→ **Try it**
In the text about further powers for Scotland, which countries does Annabelle Ewing say Scotland is richer than per head?

→ **Text block**
····················

He will continue: "Of course, our proposals are not the final word.
"The settlement on further powers will need to be negotiated. Between the three pro-UK parties of course.
"With the SNP, if - for the first time - they were willing to be part of the devolution conversation too.
"But also with those outside politics who have a major stake to claim in Scotland's future.
"Business must be at that table - contributing to this work, influencing its outcome, getting it right.
"That's why I hope you vote No in September. It's the positive choice for our positive future together."
SNP MSP Annabelle Ewing said: "Given that Mr Clegg's party have been promising Home Rule for over a hundred years, people in Scotland are unlikely to view them as the guarantors of anything - except continued Conservative rule from Westminster.
"Let's not forget that, as recently as 2011 the Lib Dems had the chance to beef up the Scotland Bill with a raft of new economic powers that they had previously supported - but they reneged on their previous commitments.
"With such a track record, it is little wonder that the Lib Dems are currently fighting it out for sixth place in the European elections in Scotland.
"Scotland is an immensely wealthy country, richer per head than the UK, France, Italy and Japan - but only a Yes vote in September is the only way to guarantee that Scotland gets the vital job-creating powers it needs to build a fairer, more prosperous society."

····················

→ **Provided data**
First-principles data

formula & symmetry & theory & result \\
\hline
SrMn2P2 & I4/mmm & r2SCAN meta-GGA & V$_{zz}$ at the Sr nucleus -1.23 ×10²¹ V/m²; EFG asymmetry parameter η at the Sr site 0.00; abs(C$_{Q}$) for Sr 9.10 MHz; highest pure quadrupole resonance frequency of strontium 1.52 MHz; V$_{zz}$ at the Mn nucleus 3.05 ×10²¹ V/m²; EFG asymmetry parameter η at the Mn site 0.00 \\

····················

→ **Solution for this exercise**
The UK, France, Italy and Japan.